Luff was sanguine in our interview, and told us that the bill being sent to committee had been acceptable to her. “I recognized that there are certainly issues associated with it, and I was hoping for some time to research solutions and talk to people—landlord groups, tenants, construction companies—and determine how we can provide some security for renters in Alberta,” said Luff.
But bills aren’t always sent to committee to be improved. Often they’re sent there to die. And that’s precisely what happened with Bill 202, which languished in committee until it fell off the agenda entirely. The Alberta NDP continued to govern for three more years and did not touch rent control during any of them.
Two years after her bill’s introduction, the party ejected Luff from caucus after she alleged that the Premier’s office was restricting the caucus MLAs’ speech in the Legislature.
Rent control came up again later during Notley’s term, but within the party base rather than the caucus: the Calgary-Currie and Calgary-Varsity NDP constituency associations put forward a motion for the 2018 party convention urging the government to add rent controls to the Residential Tenancies Act.
A source involved in the motion, who asked not to be identified in this story, told the Report that the Alberta NDP government did not want the motion to come to the floor. The caucus’ communications resources were focused on the planned campaign around new provincial parks in the Bighorn, and they did not want media attention derailed by a contentious issue like rent control.

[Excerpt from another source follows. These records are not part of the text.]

Computed values

Q: What does r²SCAN+rVV10 with HSE06 band edges give for I4/mmm Sr3Ti2O7(001) on Fm-3m SrS(100)?
A: The band offset VBM(Sr3Ti2O7) − VBM(SrS) is 0.0592 eV and the band offset CBM(Sr3Ti2O7) − CBM(SrS) is 0.0952 eV.

Q: What does r²SCAN+rVV10 give for TiSi(001) on a Lu2SiO5(20-1) substrate (remark: this method failed a lab check: work of separation)?
A: The W_sep is 1.21 J/m2.

Task: estimate the r²SCAN+rVV10 result for Amm2 La4O4Se3(110) on R-3m RbErS2(10-11).
Answer: W_sep 1.02 J/m2, shortest distance across the interface 2.17 angstrom and interfacial dipole shift 0.272 eV

Q: What does r2SCAN give for RuTi on amorphous ZrO2 (remark: a learned potential made the glass; this method failed a lab check: effective work function on HfO₂)?
A: The EWF is 3.89 eV.

Q: What does r²SCAN+rVV10 with HSE06 band edges give for Fm-3m CaSe(100) on I-42m Cu2HgSiTe4(001)?
A: The band offset VBM(CaSe) − VBM(Cu2HgSiTe4) is -1.02 eV and the band offset CBM(CaSe) − CBM(Cu2HgSiTe4) is 1.13 eV.

Task: estimate the r²SCAN+rVV10 with HSE06 band edges result for Ca3BN3(110) contacted by Al(111) (remark: this method failed a lab check: a barrier's change between two metals on one substrate).
Answer: Schottky barrier Φn -0.0125 eV and Schottky barrier Φp 1.30 eV

Q: What does HSE06 with spin–orbit coupling give for the junction between GaAs1−xSbx (x = 0.4375) and InxAl1−xAs (x = 0.375) (substrate: In0.375Al0.625As(001))?
A: The band offset CBM(In0.375Al0.625As) − CBM(GaAs0.5625Sb0.4375) is 0.217 eV, the band offset VBM(GaAs0.5625Sb0.4375) − VBM(In0.375Al0.625As) is 0.734 eV, the calculated bandgap of GaAs0.5625Sb0.4375 is 0.776 eV and the calculated bandgap of In0.375Al0.625As is 1.73 eV.

Q: What does r²SCAN+rVV10 with HSE06 band edges give for the LaSeF(0001)/InP(111)B interface, fit 2?
A: The band offset VBM(LaSeF) − VBM(InP) is -0.834 eV and the band offset CBM(LaSeF) − CBM(InP) is 0.232 eV.

Q: What does r²SCAN+rVV10 with HSE06 band edges give for SrS(100) contacted by Ta4N5(001) (remark: this method failed a lab check: a barrier's change between two metals on one substrate)?
A: The Schottky barrier Φn is 0.528 eV and the Schottky barrier Φp is 2.89 eV.

Q: What does r²SCAN+rVV10 give for Ru(0001) on a LaTe(100) substrate?
A: The W_sep is 2.32 J/m2, the shortest distance across the interface is 2.68 angstrom and the work function difference (Ru minus LaTe) is 2.33 eV.

Task: estimate the r²SCAN+rVV10 result for ScSe(100) on a GdGaO3(001) substrate (remark: this method failed a lab check: work of separation).
Answer: W_sep 2.01 J/m2

Q: What does r²SCAN+rVV10 give for CaF2(110) on a ZnSiAs2(110) substrate?
A: The W_sep is 0.859 J/m2, the shortest distance across the interface is 1.70 angstrom and the interfacial dipole shift is -2.28 eV.

Q: What does r²SCAN+rVV10 give for ScNi2(111) on a Mg(0001) substrate?
A: The W_sep is 2.68 J/m2, the shortest distance across the interface is 2.44 angstrom and the work function difference (ScNi2 minus Mg) is 0.909 eV.

Task: estimate the r²SCAN+rVV10 with HSE06 band edges result for P63/m Si3N4(10-10) on P-4m2 AlInP2(100) [zincblende (110)].
Answer: band offset VBM(Si3N4) − VBM(AlInP2) -0.767 eV and band offset CBM(Si3N4) − CBM(AlInP2) 2.84 eV

Task: estimate the r²SCAN+rVV10 with HSE06 band edges result for Ag3PS4(010) contacted by CuAl(001) (remark: this method failed a lab check: a barrier's change between two metals on one substrate).
Answer: Schottky barrier Φn 1.52 eV and Schottky barrier Φp 0.772 eV

Task: estimate the r²SCAN+rVV10 result for Mo3Ga(110) on a cubic HfO2(110) substrate, fit 2 (remark: this method failed a lab check: work of separation).
Answer: W_sep 2.44 J/m2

First-principles data

According to r2SCAN-D4//ωB97X-D3(BJ), gaseous RuCl3(OH)⁺ (doublet, cation of: trichloro(hydroxo)ruthenium) has an electronic energy of the quartet relative to the doublet of 0.19 eV. According to r2SCAN-D4//ωB97X-D3(BJ), gaseous MoOCl(NMe2)⁻ (doublet, anion of: chloro(dimethylamido)oxomolybdenum) has an electronic energy of the quartet relative to the doublet of 0.09 eV. According to ωB97M-V//ωB97X-D3(BJ), gaseous OsS2⁻ (doublet, anion of: osmium disulfide) has an electronic energy of the quartet relative to the doublet of 0.35 eV. According to PBE0-D3(BJ)//ωB97X-D3(BJ), gaseous WMe4⁻ (doublet, anion of: tetramethyltungsten) has an electronic energy of the quartet relative to the doublet of 0.27 eV. At the ωB97M-V//ωB97X-D3(BJ) level, gaseous W(CO)2(N2)⁻ (doublet, anion of: dicarbonyl(dinitrogen)tungsten) shows an electronic energy of the quartet relative to the doublet of 0.31 eV. According to ωB97M-V//ωB97X-D3(BJ), gaseous RuCpMe⁻ (doublet, anion of: (cyclopentadienyl)(methyl)ruthenium) (remark: a ground state's spin is unsure) has an electronic energy of the quartet relative to the doublet of 0.05 eV. At the ωB97M-V//ωB97X-D3(BJ) level, gaseous PtO2⁺ (doublet, cation of: platinum dioxide) (remark: spin-contaminated) shows an electronic energy of the quartet relative to the doublet of 0.53 eV. At the ωB97M-V//ωB97X-D3(BJ) level, gaseous Fe(CO)3⁻ (doublet, anion of: tricarbonyliron) (remark: a ground state's spin is unsure) shows an electronic energy of the quartet relative to the doublet of 0.38 eV. At the ωB97M-V//ωB97X-D3(BJ) level, gaseous Mo(cod)(CO)⁻ (doublet, anion of: carbonyl(1,5-cyclooctadiene)molybdenum) shows an electronic energy of the quartet relative to the doublet of 0.40 eV. According to ωB97M-V//ωB97X-D3(BJ), gaseous HfCpH⁻ (doublet, anion of: (cyclopentadienyl)hydridohafnium) has an electronic energy of the quartet relative to the doublet of 0.42 eV. According to B2GP-PLYP-D3(BJ)//ωB97X-D3(BJ), gaseous CoBr(CO)3⁺ (doublet, cation of: bromotricarbonylcobalt) (remark: a ground state's spin is unsure) has an electronic energy of the quartet relative to the doublet of 0.14 eV. At the ωB97M-V//ωB97X-D3(BJ) level, gaseous TaMe3⁻ (doublet, anion of: trimethyltantalum) (remark: a ground state's spin is unsure) shows an electronic energy of the quartet relative to the doublet of 0.10 eV.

Calculated properties

1. Ti2Ge [R-3m, rhombohedral]: DFT-r2SCAN (remark: doubtful: it includes the strain energy of another functional's geometry) formation energy -0.15 eV atom⁻¹
2. TiNaTlF6 [F-43m, cubic]: DFT-PBE εs 10.0
3. VTiBa2S6 [P-3m1, trigonal]: DFT-r2SCAN (remark: doubtful) near-Fermi-level density of states (DOS, window half-width ≈ 0.2 eV) 0.218 states/eV per atom, spin polarization near the Fermi level 45.26 %, max. atomic spin moment ms 0.457 Bohr magnetons
4. TaSi2 [Fddd, orthorhombic]: DFT (LDA) near-Fermi-level density of states (DOS, window half-width ≈ 0.2 eV) 0.299 states/eV per atom
5. Sn2NiK2O6 [C2221, orthorhombic]: PBE+U formation energy -1.73 eV atom⁻¹
6. LaYAl2O6 [R32]: GW (G0W0 from PBE) calculated lowest direct band-gap energy E_dir 6.970 eV
7. NbTi2CN2 [P-3m1, trigonal], -3% biaxial strain in the (0001) plane: DFT-PBEsol atomic volume 9.6 Å^3/atom
8. Hf3GeO8 [P-4m2, tetragonal]: DFT-r2SCAN calculated lowest direct band-gap energy E_dir 1.676 eV
9. MoN [P63/mmc], -0.8% biaxial strain in the (0001) plane: SevenNet-l3i5 (machine-learned potential) atomic volume 10.1 Å^3/atom; vs experiment: unstrained MoN (P63mc): volume 10.01 Å³/atom (diffraction)
10. ZnO [F-43m], -0.5% biaxial strain in the (111) plane: GW (G0W0 from PBE) calculated lowest direct band-gap energy E_dir 1.696 eV; vs experiment: unstrained ZnO (zinc blende, F-43m): band gap 3.27 eV
11. MgZnSn2O6 [R3]: DFT-PBEsol calculated lowest direct band-gap energy E_dir 1.946 eV
12. CdZn2SSe2 [Cm], +1% uniaxial strain along [100], other dimensions held: DFT-PBEsol energy relative to the unstrained structure 0.734 meV/atom, uniaxial stress σ (positive in tension) 0.988 GPa
13. Cd4SSe2Te [Pmm2], -1% uniaxial strain along [010]: DFT-PBEsol atomic volume 28.6 Å^3/atom
14. Lu2BeP2S [P-6m2, hexagonal]: DFT-PBE atomic volume 23.9 Å^3/atom
15. NbTaLi2O6 [R3, rhombohedral], +1% biaxial strain in the (11-20) plane: CHGNet 0.3.0 (machine-learned potential) energy relative to the unstrained structure 1.294 meV/atom, average in-plane normal stress (+ tensile, − compressive) 1.853 GPa
16. Ti2SnPbO6 [P4/mmm, tetragonal]: DFT-r2SCAN formation energy -2.48 eV atom⁻¹
17. CdFeNa2As2 [P-4m2, tetragonal], no spin: DFT-PBEsol atomic volume 19.8 Å^3/atom
18. Al5Ga3As8 [P3m1, trigonal], +1.2% biaxial strain in the (11-20) plane: PET-MAD-S 1.6 (machine-learned potential) energy relative to the unstrained structure 2.916 meV/atom, average in-plane normal stress (+ tensile, − compressive) 1.687 GPa
19. tetragonal TiPbO3 [P4mm, tetragonal]: DFT-PBEsol lattice parameter a 3.875 angstrom, c-axis length 4.207 angstrom, density ρ 7.967 g/cm3, average nearest-neighbor distance 1.996 angstrom; vs experiment: a = 3.902, c = 4.147 Å (tetragonal), density 7.94 g/cm³ (tetragonal, calculated from crystal structure)
20. ZrSi2O6 [C222, orthorhombic], +3% biaxial strain in the (010) plane: DFT-PBE energy relative to the unstrained structure 13.23 meV/atom, average in-plane normal stress (+ tensile, − compressive) 4.134 GPa
21. Er2Ni4GaSi3 [P4mm]: DFT-PBE formation energy -0.77 eV atom⁻¹
22. HgCdTe2 [P3m1, trigonal], +0.5% uniaxial strain along [11-20]: Stillinger-Weber (force field) atomic volume 33.9 Å^3/atom
23. Al2GaInP4 [R3m, rhombohedral], -1% biaxial strain in the (0001) plane: GFN1-xTB (tight binding) (remark: without LO-TO splitting) highest-frequency Γ mode without LO–TO splitting 410 cm⁻¹
24. half-Heusler FeVSb, on the lattice of NbFeSb: DFT-PBEsol hole effective mass (harmonic mean over directions) 1.137 m_e, Voigt–Reuss–Hill shear modulus 45.76 GPa, VRH-averaged elastic modulus E 121.5 GPa, elastic stiffness constant C11 223.7 GPa, elastic stiffness constant C12 64.85 GPa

(The Bighorn proposal was derailed the next year anyway, largely thanks to agitation by UCP politician Jason Nixon.)
Unlike Luff’s Bill 202, or the Calgary constituency motion, no procedural pressure will be needed to kill off Irwin’s bill; the UCP will see to that themselves.
“It’s interesting to me that they [the party leadership] allowed this bill to come forward,” said Luff in our interview. “Are they putting it forward now because it’s a good publicity move?”
That publicity is beginning: Irwin has already been meeting with stakeholders and the second consultation event for the bill is set for January 17, 2024, to be held online. Rachel Notley and the Alberta NDP have posted their approval on social media, and Janis Irwin—broadly considered the star of the party’s left flank—is sure to draw attention to the issue on her own. The consultation is sure to add many renters to the caucus’ mailing and email lists.
We pressed this line of questioning with Irwin as well. Why this bill, when the UCP surely won’t pass it? And why should supporters believe that the caucus wants rent caps now after years of opposing them?
“Temporary caps are not a new concept to the UCP, who brought back a temporary cap for auto insurance to avoid double digit increases. They recognized the need in one area, and surely can recognize the need for them in another,” Irwin wrote.
“The Alberta NDP supports this bill,” Irwin told us.
What remains to be seen is if that support—like the planned caps themselves—is temporary.
A correction: This story has been updated to note that the Jan 17 online consultation is the second, not the first, of the public consultation events for Bill 205.